Of the four energy markets, wind power (new installation capital costs) earned the highest revenue—$ 30.1 billion, while the fuel cell and distributed hydrogen market, the lowest—but newest—of the four, saw returns of $1.5 billion. In 2007, $25.4 billion worth of biofuels were produced:13 billion gallons of ethanol and 2 billon gallons of biodiesel. Solar photovoltaics, including modules, system components, and installation, totaled $20.3 billion last year, and worldwide system installations stopped just shy of 3,000 MW.
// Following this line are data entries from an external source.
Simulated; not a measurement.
{"formula": "NaSbO3", "space_group": "R-3", "property": "lattice thermal conductivity", "of": {"temperature_K": 600}, "method": {"name": "the phonons' Boltzmann equation with three-phonon, four-phonon and isotope scattering, and wave-like tunnelling between branches, on forces from r²SCAN", "program": "The DFT code, phono3py 4.13 and FourPhonon 1.3, with our own scripts for the force constants", "known_error": "In our test of r²SCAN near 300 K on 44 crystals that are bonded in three dimensions, it lay typically 13% above single crystals' measured values and 50% above polycrystals', and one in ten was off by a factor of 2."}, "notes": ["The conductivity is a mean over directions, for the perfect lattice as it is at 0 K, whether or not that survives to this temperature.", "The force constants were fitted to the forces in 142 randomly displaced supercells, with Born charges found by perturbation theory with r²SCAN.", "The strongest bonds set the cubic forces' share, which says little of a loosely held atom.", "The carriers' medians are weighted by the heat that each mode carries, and that of the free path needn't be the product of the other two. These medians follow whichever modes still carry the heat, so more scattering can raise them.", "The carriers' speed along a direction is only its part that way, and the figures that name no direction are of the mean.", "Branches are counted from the lowest at each wavevector.", "The phonons' mesh has 1,089 wavevectors, and a listed mode's share of the heat is that of all its equivalent wavevectors together. The modes nearest Γ also stand for the longer waves that the mesh misses, so their shares, and those of the lowest frequencies, depend on the mesh.", "Tunnelling between branches is in the conductivity, and is left out of the shares of the heat and of the medians.", "Wavevectors q are in the reciprocal axes of the conventional cell.", "The values leave out spin–orbit coupling.", "The remaining notes are on the crystal's structure and ground state.", "The gap in r²SCAN is typically 20 to 30% too narrow, by our tests."], "caution": "The crystal's structure or ground state is in some doubt; see the notes after the results.", "structure": {"cell": {"a": 5.313, "c": 15.901}, "sites": [["Na", "6c", 0, 0, 0.1396], ["Sb", "6c", 0, 0, 0.3393], ["O", "18f", 0.0102, 0.3881, 0.9295]], "relaxed_in": "r²SCAN", "starting_structure": "a measured one from the Crystallography Open Database"}, "values": {"conductivity_W_per_m_K": 4.2, "conductivity_by_axis_W_per_m_K": {"a": 5.5, "b": 5.5, "c": 1.6}, "isotopically_pure_conductivity_W_per_m_K": 4.2, "conductivity_in_100_nm_grains_W_per_m_K": 3.3, "conductivity_by_axis_within_one_100_nm_grain_W_per_m_K": {"a": 4.3, "b": 4.3, "c": 1.3}, "frequency_below_which_heat_is_carried_in_100_nm_grains_cm-1": {"50%": 82, "90%": 211}, "percent_of_heat_by_the_lowest_three_branches_in_100_nm_grains": 82, "lattice_thermal_diffusivity_mm2_per_s": 1.4, "isochoric_heat_capacity_MJ_per_m3_K": 2.95, "heat_carriers": {"median_free_path_nm": 17, "median_speed_km_per_s": 3.3, "median_lifetime_ps": 5.0, "percent_of_heat_capacity_that_carries_half_the_heat": 1.1}, "heat_carriers_along_the_best_direction": {"median_speed_km_per_s": 2.9, "median_lifetime_ps": 4.7, "percent_of_heat_capacity_that_carries_half_the_heat": 0.61}, "heat_carriers_along_the_worst_direction": {"median_speed_km_per_s": 2.0, "median_lifetime_ps": 6.3, "percent_of_heat_capacity_that_carries_half_the_heat": 0.26}, "frequency_below_which_heat_is_carried_cm-1": {"50%": 75, "90%": 174}, "percent_of_heat_by_frequency_cm-1": {"0 to 50": 34, "50 to 100": 38, "100 to 150": 17, "150 to 200": 4, "200 to 250": 2, "250 to 300": 1, "over 300": 5}, "percent_of_heat_by_branch": {"1": 18, "2": 30, "3": 38, "4": 2, "5": 1, "6": 2, "7 to 30": 10}, "modes_that_carry_the_most_heat": [{"branch": 3, "at": "q = (1/11, 0, 0)", "equivalent_wavevectors": 6, "frequency_cm-1": 44, "speed_km_per_s": 6.6, "lifetime_ps": 25, "percent_of_heat": 8.6}, {"branch": 2, "at": "q = (1/11, 0, 0)", "equivalent_wavevectors": 6, "frequency_cm-1": 23, "speed_km_per_s": 3.5, "lifetime_ps": 43, "percent_of_heat": 4.0}, {"branch": 3, "at": "q = (1/11, 1/11, 0)", "equivalent_wavevectors": 6, "frequency_cm-1": 75, "speed_km_per_s": 6.2, "lifetime_ps": 8.4, "percent_of_heat": 2.0}, {"branch": 3, "at": "q = (1/11, 0, 1/3)", "equivalent_wavevectors": 6, "frequency_cm-1": 49, "speed_km_per_s": 6.0, "lifetime_ps": 7.6, "percent_of_heat": 2.0}, {"branch": 3, "at": "q = (2/11, 0, 0)", "equivalent_wavevectors": 6, "frequency_cm-1": 87, "speed_km_per_s": 6.2, "lifetime_ps": 8.1, "percent_of_heat": 1.8}, {"branch": 3, "at": "q = (0, 1/11, 1/3)", "equivalent_wavevectors": 6, "frequency_cm-1": 47, "speed_km_per_s": 5.8, "lifetime_ps": 7.1, "percent_of_heat": 1.8}, {"branch": 2, "at": "q = (1/11, 1/11, 0)", "equivalent_wavevectors": 6, "frequency_cm-1": 40, "speed_km_per_s": 3.4, "lifetime_ps": 22, "percent_of_heat": 1.6}, {"branch": 2, "at": "q = (2/11, −1/11, 1/3)", "equivalent_wavevectors": 6, "frequency_cm-1": 40, "speed_km_per_s": 3.3, "lifetime_ps": 24, "percent_of_heat": 1.5}], "heat_capacity_weighted_anharmonic_linewidth_percent_of_frequency": 3.1, "cubic_forces_at_classical_thermal_displacements_percent_of_harmonic": 19, "four_phonon_percent_of_heat_carrying_phonons_scattering": 14, "tunnelling_percent_of_conductivity": 8}, "ground_state": {"method": "r²SCAN", "program": "dft", "energy_above_hull_meV_per_atom": 0, "magnetic_order": "none"}, "notes_on_the_results": {"notes": ["The conductivity would be 16% higher without four-phonon scattering, and unchanged in the relaxation-time approximation.", "Our own correction for the longest sound waves, which phono3py's mesh samples poorly, gives 9% of the conductivity.", "The grains' walls are taken to scatter every phonon. The conductivity in grains includes 0.36 W/(m K) of tunnelling, which was calculated again with the walls' scattering added to the modes' widths. The values by axis within one grain include tunnelling.", "Tunnelling isn't calculated again for the mean values without four-phonon scattering and with one isotope of each element, but is held at 0.36 W/(m K).", "By the fitted force constants, the lowest optical mode at Γ is 157 cm⁻¹, moving the atoms mostly along c, with 79% of its kinetic energy on Sb and 17% on Na; and the lowest mode of the waves that double the cell, at q = (0, 0, 3/2), is 48 cm⁻¹, moving the atoms mostly perpendicular to c, with 71% of its kinetic energy on Sb and 25% on O. A mode can be low because its atoms are heavy, so these shares needn't show which atom is held most loosely.", "A separate calculation of its harmonic spectrum, by frozen waves, found no imaginary mode at its own wavevectors.", "The remaining notes are on the crystal's structure and ground state.", "Learned potentials relaxed some other structures of this formula and put them higher, and DFT didn't calculate them, so one may still be lower."]}, "run_times": {"this_property": ["Drawing of randomly displaced supercells: 2 s on 4 vCPUs (AMD EPYC).", "r²SCAN single point, 144 runs: from 7 s (30 atoms, 2×2×2 k-mesh) to 27 s (50 atoms, 2×2×2 k-mesh) on 4 vCPUs (AMD EPYC), summing to 34 min.", "r²SCAN single point, 2 runs (50 atoms, 12 k-points): 8 to 10 s each on 16 vCPUs (AMD EPYC).", "r²SCAN DFPT permittivity and Born charges with their ground state (10 atoms, 81 k-points, further k-points of its own for the field's response): 9 s on 16 vCPUs (AMD EPYC).", "phono3py and FourPhonon, phonon Boltzmann transport with three-phonon scattering and randomly sampled four-phonon processes, after a fit of force constants to given forces (10 atoms, 1,089 three-phonon q-points): 3.6 min on 16 vCPUs (AMD EPYC).", "Together these used 3.3 vCPU-hours."]}}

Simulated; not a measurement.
{"formula": "MnNbVSe4", "space_group": "Cm", "property": "surface energy and work function", "of": {"face": "(0 0 1)", "terminations": ["Se, with MnSe at 0.25 Å beneath it as cut", "V, with Se at 0.92 Å beneath it as cut"]}, "method": {"name": "r²SCAN on a slab", "program": "dft", "known_error": "In our r²SCAN tests on four faces of Fe and Ni, work functions were 0.25 to 1.0 eV too low, and Fe's mean surface energy matched measurement; other magnets' are untested."}, "notes": ["The slab was started in the crystal's magnetic order, and no other was tried at the face.", "The surface stress is rough: in our test on one face of a metal, it went from 0.8 to 1.9 N/m with the mesh and the thickness.", "The moments are sizes, for each element's outermost atoms, however deep those lie. Each is within a sphere whose radius is about 0.4 of its atom's shortest bond, so a change in that bond at the face changes the value by that alone.", "The cut breaks 12.1 V–Se (2.64 to 2.69 Å), 4.0 Mn–Se (2.67 Å) and 4.0 Mn–V (3.18 Å) bonds per nm², for the two new faces together.", "The slab's two sides differ, so its energy and stress are their means, and any pair of numbers is in the order of the terminations.", "The slab is bare and stoichiometric. A learned potential (PET-OMat) chose its cut and starting positions, from which r²SCAN relaxed it, with its middle held. A reconstruction may have been missed, and no other thickness was tried.", "The remaining notes are on the crystal's structure and ground state.", "r²SCAN can give a metal moments that are too large, or that the real one lacks, and can choose the wrong order."], "caution": "The crystal's structure or ground state is in some doubt; see the notes after the results.", "structure": {"cell": {"a": 13.797, "b": 3.603, "c": 6.369, "beta": 115.56}, "sites": [["Mn", "2a", 0, 0, 0], ["Nb", "2a", 0.2528, 0, 0.2898], ["V", "2a", 0.7463, 0, 0.698], ["Se", "2a", 0.115, 0, 0.4513], ["Se", "2a", 0.3617, 0, 0.0097], ["Se", "2a", 0.6379, 0, 0.9614], ["Se", "2a", 0.8871, 0, 0.5385]], "relaxed_in": "r²SCAN", "starting_structure": "a calculated one from the Open Quantum Materials Database", "slab": {"atoms": 28, "thickness_A": 11.5, "surface_cell": {"a": 7.21, "b": 7.14, "gamma": 75.1}}}, "values": {"mean_surface_energy_J_per_m2": 0.91, "work_function_eV": [5.17, 3.62], "mean_tensile_surface_stress_averaged_over_directions_N_per_m": 0.9, "outer_atoms_move_out_from_slab_middle_A": [{"Se": -0.01}, {"V": -0.59}], "moment_within_spheres_of_topmost_atoms_μB": [{"Mn": 4.05, "Nb": 0.03, "V": 2.02}, {"Mn": 4.22, "Nb": 0.06, "V": 1.31}], "their_moment_within_spheres_in_the_crystal_μB": [{"Mn": 4.21, "Nb": 0.34, "V": 2.03}, {"Mn": 4.21, "Nb": 0.34, "V": 2.03}]}, "ground_state": {"method": "r²SCAN", "program": "dft", "energy_above_hull_meV_per_atom": 73, "magnetic_order": "antiferromagnetic"}, "notes_on_the_results": {"notes": ["The remaining notes are on the crystal's structure and ground state.", "In its magnetic order, a distortion strains the crystal by up to 0.3% and shifts atoms by up to 0.02 Å, which is averaged out in the structure that is given.", "The ground state's bands, in r²SCAN, touch or overlap only slightly, and that functional can close a real gap."]}, "run_times": {"this_property": ["The learned potential PET-OMat, first guess at the structure, which DFT may not use (14 atoms): 10 s on 4 vCPUs (Intel Xeon).", "The learned potential PET-OMat, screening and relaxations of candidate slabs, 3 runs (at most 96 atoms): from 59 s (1 face) to 3.0 min (15 faces) on 16 vCPUs (Intel Xeon), summing to 5.0 min.", "r²SCAN relaxation in a fixed cell, 3 runs (28 atoms, spin-polarised, cell with vacuum): from 61 s (25 k-points, 7 steps) to 2.7 min (25 k-points, 9 steps) on 16 vCPUs (AMD EPYC), summing to 6.0 min.", "r²SCAN single point, 6 runs (spin-polarised): from 97 s to 3.0 min (both of those: 28 atoms, 64 k-points, cell with vacuum) on 16 vCPUs, summing to 13 min.", "Together these used 6.4 vCPU-hours.", "These runs were for 3 cuts of its faces together."]}}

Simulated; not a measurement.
{"material": "amorphous C₆₃H₂₂Si₉N₆ at 2.760 g/cm³", "nominal_atomic_percent": {"C": 63.0, "H": 22.0, "N": 6.0, "Si": 9.0}, "how_its_cells_were_made": "Learned potentials (NEPs) cooled 6 melts of about 117 atoms (starting temperature 4000 K) at 8.8 to 35 K/ps, at the stated density. Of several coolings of each, the amorphous one of lowest energy was annealed by the learned potential PET-MAD. The amorphous ones were 5 from NEP89. VASP, in r²SCAN+rVV10 without spin, then relaxed each glass's atoms at 0 K. Springs hindered gas molecules from forming while it was hot. The density is an input. So fast a quench leaves far more dangling bonds than a real film has, and the composition may really crystallise or unmix.", "remarks": ["Some of these results are doubtful; see the notes after them."], "cell": "Number 4 of 5. One cell's values scatter about the glass's.", "atoms_in_the_cell": {"C": 76, "H": 27, "N": 7, "Si": 11}, "structure": {"method": "A learned potential's quench, last relaxed in r²SCAN+rVV10 by our DFT code.", "cubic_cell_side_angstrom": 9.323, "positions_angstrom": {"C": [[3.7, 1.42, 1.2], [2.55, 4.27, 0.43], [5.34, 4.73, 1.0], [9.09, 0.95, 6.39], [7.4, 0.5, 3.81], [0.5, 8.01, 1.19], [5.26, 2.75, 8.13], [1.93, 6.11, 1.75], [4.72, 7.08, 0.5], [6.21, 1.18, 4.49], [7.18, 5.72, 2.87], [1.7, 9.09, 5.7], [3.87, 6.77, 8.72], [7.12, 1.18, 0.14], [3.05, 4.01, 1.9], [6.23, 6.57, 2.35], [1.82, 0.76, 4.63], [0.06, 2.03, 5.52], [6.32, 3.3, 7.2], [7.23, 4.12, 8.19], [0.56, 5.94, 9.08], [4.06, 5.66, 7.89], [2.96, 5.42, 2.55], [3.76, 8.66, 3.6], [3.89, 8.02, 4.98], [8.2, 2.21, 2.08], [6.96, 0.44, 1.37], [7.59, 3.33, 4.33], [3.3, 5.74, 6.72], [3.19, 1.65, 2.7], [1.96, 4.54, 4.73], [1.3, 7.29, 2.17], [6.02, 8.84, 1.57], [5.04, 8.51, 0.53], [8.29, 8.47, 8.27], [1.36, 7.75, 3.42], [3.7, 9.3, 0.58], [7.65, 1.04, 2.46], [2.84, 5.59, 4.04], [2.26, 2.88, 2.62], [8.29, 2.98, 5.63], [7.14, 8.38, 3.66], [3.17, 9.14, 8.44], [5.96, 2.28, 0.04], [6.73, 4.23, 1.16], [7.36, 2.36, 6.67], [0.19, 8.24, 7.54], [2.74, 0.45, 3.48], [0.24, 4.14, 3.24], [7.4, 4.46, 2.28], [2.47, 7.82, 5.57], [7.9, 7.39, 9.17], [3.04, 7.68, 8.08], [0.94, 5.69, 4.99], [0.61, 9.2, 6.54], [0.23, 2.08, 9.3], [7.13, 3.32, 0.15], [7.87, 1.18, 7.08], [4.99, 2.27, 1.27], [1.43, 3.36, 3.86], [2.52, 7.04, 6.88], [4.55, 3.7, 1.86], [9.24, 5.38, 4.06], [1.13, 2.09, 4.69], [1.76, 5.53, 0.54], [8.29, 3.42, 2.95], [6.27, 2.67, 4.32], [6.37, 7.95, 2.66], [8.17, 2.28, 0.56], [7.37, 0.32, 8.16], [7.85, 7.43, 4.51], [5.37, 6.17, 1.29], [1.35, 9.23, 3.41], [8.16, 6.17, 3.79], [9.07, 6.87, 0.58], [1.85, 6.87, 4.48]], "H": [[0.63, 0.42, 2.8], [0.16, 1.43, 8.43], [3.88, 5.91, 2.31], [5.84, 2.89, 3.37], [1.46, 2.58, 1.95], [8.69, 6.3, 1.43], [6.15, 0.82, 5.51], [7.36, 4.37, 4.45], [9.24, 5.04, 9.1], [9.11, 8.67, 1.66], [8.71, 7.87, 5.0], [3.54, 7.91, 2.85], [0.62, 4.53, 2.3], [3.02, 8.72, 1.21], [2.26, 0.39, 8.28], [5.29, 0.87, 4.02], [0.99, 8.1, 8.27], [7.2, 7.74, 0.56], [1.08, 8.6, 0.49], [0.79, 1.45, 0.68], [4.86, 3.82, 2.89], [4.47, 8.66, 5.62], [4.72, 9.04, 3.3], [5.55, 1.84, 2.08], [8.27, 0.64, 4.43], [4.05, 1.98, 3.28], [2.98, 1.94, 0.57]], "N": [[0.94, 4.3, 7.3], [3.97, 3.03, 5.75], [2.45, 2.49, 7.5], [6.07, 7.3, 7.16], [8.14, 5.89, 6.74], [5.72, 5.43, 5.21], [4.22, 0.29, 7.48]], "Si": [[7.02, 6.09, 8.16], [4.33, 4.23, 8.86], [2.51, 3.9, 6.33], [1.47, 3.25, 8.63], [5.49, 3.74, 5.57], [8.61, 4.23, 6.93], [5.67, 8.78, 7.98], [6.85, 6.61, 5.8], [0.67, 6.3, 7.15], [4.2, 6.18, 5.12], [3.99, 1.95, 7.13]]}}, "density": {"method": "It's an input.", "g_per_cm3": 2.76}, "pressure": {"method": "The static pressure at that density, in r²SCAN+rVV10 by our DFT code.", "known_error": "It was within 1.5 GPa of VASP's in 19 films. It depends on the quench, and isn't a prediction of a deposited film's stress.", "caution": "Some of these results are doubtful; see the notes after them.", "gpa": 16.0, "notes_on_the_results": {"caution": ["At this density the quenched network is strongly compressed, so the values below aren't those of a film that is free of stress."]}}, "thermal_conductivity": {"method": "Calculated by the harmonic theory of Allen and Feldman, in r²SCAN+rVV10 without spin, by our plane-wave PAW DFT code. That relaxed the cell's atoms again at its volume, to 0.003 eV/Å, and found its force constants by perturbation theory, at 500 eV and the k-point (¼, ¼, ¼). They were interpolated to 4×4×4 wavevectors. The long-ranged forces of the Born charges are left out in this cell, where the filled and empty levels at that k-point, which may be a defect's, lie within 0.5 eV, and the levels there are smeared by 0.05 eV. A mode's diffusivity sums its couplings to the others by the heat flux, and we gave that sum's delta function a Gaussian's standard deviation of 2.6 meV, which is four spacings of the lower half of the modes. The modes have Bose–Einstein statistics, and the structure is frozen at every temperature. Anharmonicity, the long free paths of sound waves, any electrons' heat and a film's interfaces are left out.", "known_error": "It failed its check, and can read far too low. For 17 films of silicon nitride, silicon and carbon at room temperature, it gave a median 0.7 of the measured value, and 0.4 to 1.0 for eight in ten. It told them apart no better than one constant does. Hydrogenated silicon came out at a third of the measured value, and a bulk diamond-like carbon at under a tenth. Three carbon films read 0.8 to 1.5 at room temperature, and 0.4 to 0.9 at 100 K.", "cautions": ["Some of these results are doubtful; see the notes after them."], "at_300_k_w_per_m_k": 1.43, "along_x_y_and_z_at_300_k_w_per_m_k": [1.25, 1.71, 1.34], "by_temperature_w_per_m_k": {"100 K": 0.417, "150 K": 0.725, "200 K": 1.0, "250 K": 1.24, "300 K": 1.43, "400 K": 1.72, "500 K": 1.9, "600 K": 2.02}, "notes_on_the_results": {"cautions": ["In this cell, halving or doubling the Gaussian changes the value at 100 K by 28%."]}}, "notes_on_the_results": {"remarks": ["1 of the 6 melts ended with crystallites or stacked layers, and is left out."]}, "run_times": ["r²SCAN+rVV10 relaxation, perturbation theory and Allen–Feldman sums in our DFT code (121 atoms): 463 s on 16 vCPUs (AMD EPYC)."]}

The Clean Energy Trends 2008 report projected that growth for the four sectors will more than triple over the next decade, to $254.5 billion by 2017. Global installed solar photovoltaic capacity is expected to increase eightfold to 22,760 MW, and wind power capacity is expected to reach to 75,781 MW (Figure 3). The largest growth rate is expected in the nascent fuel cell and distributed hydrogen market, which is projected to increase tenfold to $16 billion. Comparatively, the rate of growth for solar photovoltaic, wind, and biofuels is projected to slow to 13.8% annually from the 50% average sustained over the past four years.
This year, the renewables industry will see continued growth, however, with five trends contributing to it: the growing participation of overseas companies in the U.S. wind power market, a renaissance for geothermal energy, the launch of electric vehicles by small start-up companies (as opposed to large automakers), the use of clean technologies for ocean-faring ships, and the design and construction of new sustainable cities.